What you should do
According to the clothing data announcement, what two companies are partnering to deliver multimodal clothing datasets?

Exercise passage

Jan 21, 2026
Announcing Clothing Data + Motion Capture for AI Development
Protege and Render Ready are excited to announce our partnership to deliver multimodal clothing datasets that pair high-fidelity garment captures with human motion. We envision a world where we can significantly close the gap between how clothes look and how they move in 3D environments — enabling more realistic games and simulations, stronger machine learning models, and safer, more accurate digital twins.

About Protege: Protege is the single platform for real world AI training data. We aggregate data sources across industries to help cutting-edge model builders train and evaluate their models, with data sources ranging from media to healthcare to motion capture and more.
In particular, we specialize in combining multiple modalities from different data partners to generate novel datasets, such as combining Render Ready’s digitized, production-ready clothing data with professional-grade motion capture data.
About Render Ready: Render Ready is focused on a singular mission: collecting the most accurate, ground-truth garment data available. They specialize in acquiring and processing high-fidelity, production-ready data sourced directly from real-world clothing. This isn't just data; it's the essential, foundational layer that AI builders need to train models. Their meticulous focus on real-world accuracy is the critical difference that allows machine learning to finally understand and replicate how clothing actually moves, folds, and interacts on a body in motion.

The data
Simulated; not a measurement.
{"property": "core-level binding energies and their shifts (XPS)", "surface": "β-Si₃N₄(10-10) with 4.5 NH₂ and 4.5 NH per nm²", "species": "The face's own top atoms, with nothing added.", "structure_from": "r²SCAN+rVV10 in our DFT code relaxed it.", "series": ["Core levels of NHx-ended silicon nitride, changing its form and face"], "slab": "The slab was cut from the bulk crystal, with six planes of Si. Its lowest layers are held at the bulk's places, and their cut bonds are capped with H. Its top was annealed with the learned potential PET-MAD-S 1.6, and r²SCAN+rVV10 then chose among several forms. Here its cell has 36 Si, 54 N and 30 H in all, on 1.32 nm².", "definition": "A binding energy is the energy that takes one electron out of that atom's core shell, with the other electrons relaxed and the nuclei held, as in the main line of an X-ray photoelectron spectrum (XPS). It counts from the clean face's vacuum level, with the substrate's own lines held where they are on the clean face, as spectra are aligned in practice. A measured spectrum counts from the sample's Fermi level, and so lies several eV lower, so it's the distances between the lines here, the substrate's included, that compare with one. A shift is this line less the other, so that a positive one is a higher binding energy. Its initial-state part is the change in the depth of the shell's Kohn–Sham level without a hole, and its final-state part is the rest, which is negative where the hole is better screened. Satellites, multiplets and vibrations are left out.", "method": "Plane-wave PAW DFT in VASP 6.6.1, in r²SCAN, HSE06 and PBEsol, all on that one structure, with a cutoff of 450 eV, real-space projectors, Gaussian smearing of 0.05 eV, the Γ point, and the Coulomb kernel cut off across the vacuum. The PAW files are Si_GW, N_GW and H. Each energy is the difference of two self-consistent total energies, with and without the hole (ΔSCF). The hole is spherical and has no spin, and the rest of the core is frozen. The runs have no spin. The electron leaves the slab. Our own classical correction turns the thin slab, with a hole in every cell, into a thick solid with one hole. It treats the hole as a charge in a layered dielectric (after Komsa and Pasquarello, Phys. Rev. Lett. 110, 095505, 2013), whose permittivity is the slab's own answer to a field in r²SCAN. With a hole the bands' fillings are held, with few or no empty bands, so VASP's warnings of too few bands and of their order are expected. The energy is minimised until a step gains under 3 meV, or for at most 16 steps (twice, if those still gain over 30), in PBEsol from the ground state's orbitals, and then in each other functional from the last one's. That aims at the state which grows out of the ground state, though where the hole pulls an empty level down, electrons can drift into it. Charges are Bader's, from critic2, and count the hole's own. They're only a rough guide to a shift, since a hole makes its atom's basin swell, and the border between two atoms of one element moves easily. A bond here is a distance within about 0.4 Å of the sum of two covalent radii.", "scale": "The calculation gives only differences, so each functional is made to match one measured line of each element, which no shift depends on: N 1s at 405.52 eV in NH3 gas (as given by Jana and Herbert, 2023); Si 2p3/2 at 107.1 eV in SiH4 gas (our estimate from the 107.3 eV that Ozaki et al., 2016 give for Si 2p, which we take for the doublet's centre).", "known_errors": "Our lab check was on OH, water and small molecules on oxides, half of them on TiO₂, and OH on GaN. r²SCAN missed 14 measured shifts between two lines of one element in one sample by 0.30 eV on average, or 11% of their mean size (HSE06 by 0.31 eV and PBEsol by 0.29 eV), and by 1.1 at most, and had the right sign in 14 of the 14 of 0.2 eV or more. It missed 5 distances between lines of unlike elements by 0.28 eV on average, or 0.14% (HSE06 by 0.23 eV and PBEsol by 0.45 eV), and by 0.5 at most. That met our own marks. It had no case like this one, with such a species on this sort of substrate, so these values' errors may be larger. In the tests by which we chose the PAW files, r²SCAN's shifts between molecules differed on average from those of all-electron PySCF, whose whole core relaxes, by 0.04 eV for N (1%; 8 molecules; 0.03 eV in the final-state part alone) and 0.06 eV for Si (2%; 6 molecules; 0.06 eV in the final-state part alone). In tests on a few insulators and semiconductors, a line moved by 0.03 eV on average and 0.16 at most with the holes twice as far apart, at the same coverage (21 holes, in PBEsol); by 0.03 eV on average and 0.10 at most with a thicker slab (9 holes, in PBEsol); by 0.01 eV on average and 0.08 at most with a finer k-mesh (15 holes, in PBEsol); by 0.03 eV on average and 0.13 at most with a cutoff of 600 eV and exact projectors (9 holes, in r²SCAN). Between our thin slabs of one compound, the distance of the substrate's own lines from each other varies by up to about 0.4 eV (0.7 in SrTiO₃). A line also depends on its structure: bonds 0.02 Å shorter moved one molecule's Hf 4f by 0.22 eV.", "substrate": {"about": "Its own lines are of a hole on one atom near the clean slab's middle, which is only 4 Å under its outermost atoms, moved by their initial-state shifts to the mean of that element's atoms there.", "binding_energy_eV": {"Si 2p3/2": {"r²SCAN": 105.57, "HSE06": 105.59, "PBEsol": 105.45}, "N 1s": {"r²SCAN": 401.35, "HSE06": 401.4, "PBEsol": 401.47}}, "electronic_permittivity_in_the_slab's_middle_in_r²SCAN": 3.7}, "lines": [{"line": "N 1s", "atom": "N1", "which_is": "N bonded to 2 H and Si", "atoms_like_it_with_itself": 6, "bond_lengths_ang": {"H": [1.01, 1.02], "Si": [1.73]}, "hydrogen_bonds": ["accepted from N, 2.14 Å from the H", "donated to N, 2.14 Å from the H"], "height_over_the_clean_face's_outermost_heavy_atom_ang": 0.0, "binding_energy_eV": {"r²SCAN": 402.44, "HSE06": 402.47, "PBEsol": 402.47}, "shifts": [{"from": "the substrate's own line", "eV": {"r²SCAN": 1.09, "HSE06": 1.07, "PBEsol": 1.0}, "initial-state_part_in_r²SCAN_eV": 0.15, "final-state_part_in_r²SCAN_eV": 0.94}], "in_r²SCAN": {"bader_charge_without_and_with_the_hole_e": [-1.63, -1.41], "correction_for_the_hole's_images_already_included_eV": 2.24}}, {"line": "Si 2p3/2", "atom": "Si2", "which_is": "Si bonded to 4 N", "atoms_like_it_with_itself": 6, "bond_lengths_ang": {"N": [1.73, 1.73, 1.73, 1.74]}, "height_over_the_clean_face's_outermost_heavy_atom_ang": -1.7, "binding_energy_eV": {"r²SCAN": 105.68, "HSE06": 105.7, "PBEsol": 105.56}, "shifts": [{"from": "the substrate's own line", "eV": {"r²SCAN": 0.11, "HSE06": 0.11, "PBEsol": 0.11}, "initial-state_part_in_r²SCAN_eV": -0.01, "final-state_part_in_r²SCAN_eV": 0.12}], "in_r²SCAN": {"bader_charge_without_and_with_the_hole_e": [3.08, 3.06], "correction_for_the_hole's_images_already_included_eV": 2.07}}, {"line": "N 1s", "atom": "N3", "which_is": "N bonded to H and 2 Si", "atoms_like_it_with_itself": 6, "bond_lengths_ang": {"H": [1.01], "Si": [1.72, 1.72]}, "height_over_the_clean_face's_outermost_heavy_atom_ang": -2.2, "binding_energy_eV": {"r²SCAN": 401.51, "HSE06": 401.51, "PBEsol": 401.6}, "shifts": [{"from": "the substrate's own line", "eV": {"r²SCAN": 0.16, "HSE06": 0.11, "PBEsol": 0.12}, "initial-state_part_in_r²SCAN_eV": -0.26, "final-state_part_in_r²SCAN_eV": 0.42}], "in_r²SCAN": {"bader_charge_without_and_with_the_hole_e": [-1.96, -1.55], "correction_for_the_hole's_images_already_included_eV": 2.0}}, {"line": "N 1s", "atom": "N4", "which_is": "N bonded to 3 Si", "atoms_like_it_with_itself": 12, "bond_lengths_ang": {"Si": [1.73, 1.73, 1.74]}, "height_over_the_clean_face's_outermost_heavy_atom_ang": -2.4, "binding_energy_eV": {"r²SCAN": 401.51, "HSE06": 401.55, "PBEsol": 401.64}, "shifts": [{"from": "the substrate's own line", "eV": {"r²SCAN": 0.16, "HSE06": 0.15, "PBEsol": 0.17}, "initial-state_part_in_r²SCAN_eV": 0.04, "final-state_part_in_r²SCAN_eV": 0.12}], "in_r²SCAN": {"bader_charge_without_and_with_the_hole_e": [-2.31, -1.71], "correction_for_the_hole's_images_already_included_eV": 2.0}}, {"line": "Si 2p3/2", "atom": "Si5", "which_is": "Si bonded to 4 N", "atoms_like_it_with_itself": 6, "bond_lengths_ang": {"N": [1.72, 1.73, 1.73, 1.74]}, "height_over_the_clean_face's_outermost_heavy_atom_ang": -2.9, "binding_energy_eV": {"r²SCAN": 105.57, "HSE06": 105.59, "PBEsol": 105.45}, "why_no_shift": "In this thin slab it's one of the atoms that set the substrate's own line.", "in_r²SCAN": {"bader_charge_without_and_with_the_hole_e": [3.08, 3.07], "correction_for_the_hole's_images_already_included_eV": 1.97}}, {"line": "Si 2p3/2", "atom": "Si6", "which_is": "Si bonded to 4 N", "atoms_like_it_with_itself": 6, "bond_lengths_ang": {"N": [1.72, 1.73, 1.73, 1.74]}, "height_over_the_clean_face's_outermost_heavy_atom_ang": -3.2, "binding_energy_eV": {"r²SCAN": 105.54, "HSE06": 105.57, "PBEsol": 105.42}, "why_no_shift": "In this thin slab it's one of the atoms that set the substrate's own line.", "in_r²SCAN": {"bader_charge_without_and_with_the_hole_e": [3.08, 3.05], "correction_for_the_hole's_images_already_included_eV": 1.96}}], "agreement_of_the_functionals": {"shifts_whose_sign_they_agree_on": 4, "shifts_whose_sign_they_disagree_on": 0, "their_mean_span": "0.04 eV, or 11% of the shifts' mean size"}, "structure": {"about": "In Å, with z along the outward normal. The atoms with lines are numbered, and the slab's nearest atoms follow.", "cell_ang": [[11.558, 0.0, 0.0], [-1.572, 11.451, 0.0], [0.0, 0.0, 20.0]], "atoms": ["N1 0.00 0.00 0.00", "Si2 2.24 -1.65 -1.71", "N3 0.67 -5.59 -2.25", "N4 -1.65 -10.43 -2.41", "Si5 3.90 -6.28 -2.88", "Si6 -0.23 -6.66 -3.24", "H 1.06 -6.05 -1.43", "H 0.71 0.51 0.52", "H -0.91 0.24 0.39", "Si 1.71 -4.37 -2.88", "N 2.86 -7.50 -2.25", "N 3.78 -6.41 -4.61", "N -1.34 -5.74 -4.20", "Si -3.28 -10.10 -2.88", "N 1.15 -2.80 -2.41", "N 5.53 -6.62 -2.41", "N 3.87 -1.98 -2.19", "N -1.12 -7.71 -2.19", "Si -0.57 -9.28 -1.71", "Si 0.05 0.26 -1.71", "N 2.19 -1.91 0.00", "N 0.84 -7.65 -4.20", "Si -1.09 -12.01 -2.88", "N 3.34 -4.71 -2.41", "N 1.68 -0.07 -2.19", "H 1.28 -1.67 0.38", "H 3.25 -7.96 -1.43", "H 2.89 -1.40 0.52", "H -1.13 -4.14 -1.43", "N 1.59 -4.50 -4.61"]}, "run_times": ["the ground state of a slab in VASP, in PBEsol and then r²SCAN and then HSE06, with its answer to a field (120 atoms): 587 s on 16 vCPUs (AMD EPYC).", "a core hole of a slab in VASP, in PBEsol and then r²SCAN and then HSE06, 8 runs (120 atoms): 377 to 932 s each on 16 vCPUs (AMD EPYC)."]}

Output for this task
Protege and Render Ready